Julie shows me photos of the shop taken some time in the 80s. In a tinselled-off corner of the store, Santa is chatting to a wide-eyed toddler.
“That’s my little girl. She’s 37 now. And Santa was my Dad,” Julie says.
Val tells me she’s 72, and, for the past half-century, she’s witnessed Sooty and Sweep and Sindy dolls, Tweed perfume and Hai Karate. Rubik’s cubes and Platignum pen gift sets.
“Val’s a Christmas problem solver,” Julie says. “Everyone would be lost without her.”
“There was a butcher along here,” Val says, “a lovely cake shop, a pet shop and a haberdasher. They’ve all gone. We’re the last ones standing.”
Abdul, the shop’s owner, pipes up from the back, in between processing prescriptions.
“Amazon can’t fake this,” he says. “Nothing will affect this shop. It will always be here.”
I suppose I thought that about Mitchells. I suppose, as a seven year old, I had no concept of the great day ending, of time passing and loved ones leaving. Of the need to bank those tiny magnificent moments so that I could cash them in later. The gifts that keep on giving.
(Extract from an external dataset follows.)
-3.739, 5.545], [-4.859, -0.944, 5.53], [-1.621, -0.94, 5.53], [1.618, -6.544, 7.506], [-0.003, -9.352, 7.489], [-3.24, -9.352, 7.488], [-4.859, -0.941, 7.517], [-3.249, -3.738, 7.535], [0.008, -3.737, 7.534], [-1.621, -6.54, 7.528], [-1.621, -0.935, 7.521], [-1.623, -8.426, 8.091], [-1.622, -2.81, 8.132], [-3.236, -11.214, 8.106], [-0.008, -11.214, 8.109], [1.616, -8.419, 8.091], [0.009, -5.61, 8.141], [-3.251, -5.611, 8.142], [-4.86, -2.796, 8.179], [1.613, -8.456, 10.067], [-1.622, -2.782, 10.117], [-1.627, -8.46, 10.082], [0.013, -5.636, 10.128], [-3.257, -5.638, 10.13], [-3.239, -11.186, 10.099], [-0.007, -11.186, 10.103], [-4.861, -2.762, 10.17], [-1.622, -0.89, 10.718], [-1.62, -6.602, 10.712], [-0.011, -3.754, 10.814], [-3.234, -3.755, 10.814], [-3.256, -9.33, 10.819], [0.001, -9.328, 10.82], [1.615, -6.64, 10.849], [-4.863, -0.851, 10.85], [-6.27, -0.083, 13.055], [-3.495, -0.085, 13.066], [-4.881, -2.187, 13.12], [0.186, -7.534, 13.075], [-1.642, -9.208, 13.112], [-3.474, -7.534, 13.083], [1.596, -9.628, 13.122], [-4.881, -5.423, 13.144], [-1.641, -1.794, 13.166], [-1.642, -5.807, 13.17], [-3.071, -3.8, 13.303], [-0.212, -3.801, 13.302], [-1.641, -0.07, 14.948], [-1.644, -7.541, 14.95], [-4.885, -0.062, 14.988], [-4.881, -3.802, 15.046], [-0.025, -9.418, 14.997], [-3.266, -9.413, 14.997], [1.591, -7.544, 14.99], [-3.275, -1.923, 15.056], [-0.012, -1.926, 15.056], [-3.276, -5.684, 15.059], [-0.016, -5.682, 15.06], [-1.643, -3.803, 15.133], [-3.115, -3.803, 16.951], [-6.329, -0.058, 16.88], [0.137, -7.553, 16.874], [-1.648, -5.911, 16.912], [-4.879, -2.145, 16.923], [1.595, -9.645, 16.874], [-1.638, -1.697, 16.911], [-1.646, -9.186, 16.872], [-4.885, -5.461, 16.921], [-0.171, -3.802, 16.953], [-3.432, -0.058, 16.88], [-3.437, -7.553, 16.88], [-0.03, -5.667, 18.793], [-3.255, -1.931, 18.792], [-3.262, -9.411, 18.752], [-0.009, -1.937, 18.798], [-0.032, -9.419, 18.752], [-3.277, -5.68, 18.791], [-1.646, -3.803, 18.81], [-4.886, -0.063, 18.77], [1.576, -7.545, 18.754], [-4.876, -3.806, 18.817], [-1.625, -0.065, 18.77], [-1.65, -7.544, 18.771], [-3.06, -3.828, 20.716], [-6.277, -0.056, 20.683], [0.123, -7.531, 20.628], [-1.673, -5.89, 20.654], [-4.839, -2.174, 20.681], [1.593, -9.646, 20.614], [-1.604, -1.711, 20.655], [-1.669, -9.188, 20.637], [-4.909, -5.439, 20.693], [-0.211, -3.793, 20.708], [-3.409, -0.07, 20.626], [-3.48, -7.538, 20.63]]}, "structure_relaxed_in_r2scan": {"lattice_angstrom": [[-6.478, 0.0, 0.0], [3.239, -11.219, 0.0], [2.621, -2.151, 37.01]], "species": ["Ni", "Ni", "Ni", "Ni", "Ga", "Ni", "Ni", "Ni", "Ni", "Ga", "Ni", "Ga", "Ga", "Ga", "Ni", "Ga", "Ga", "Ga", "Ga", "Ni", "Ni", "O", "O", "O", "O", "O", "O", "O", "O", "Zn", "Zn", "Zn", "Zn", "Zn", "Zn", "Zn", "Zn", "O", "O", "O", "O", "O",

These little shops of Liverpool, strung out like bright paper chains across the city, might never play a starring role in the story of this city’s Christmasses. No Black Friday sales, no trucked-in markets. But this is where my story starts. And as I stand in this lovingly tended grotto of a shop, I’m more convinced than I have been for years, there will always be Christmas.
“Hey Val,” I ask, “how much is that Vileda supermop?”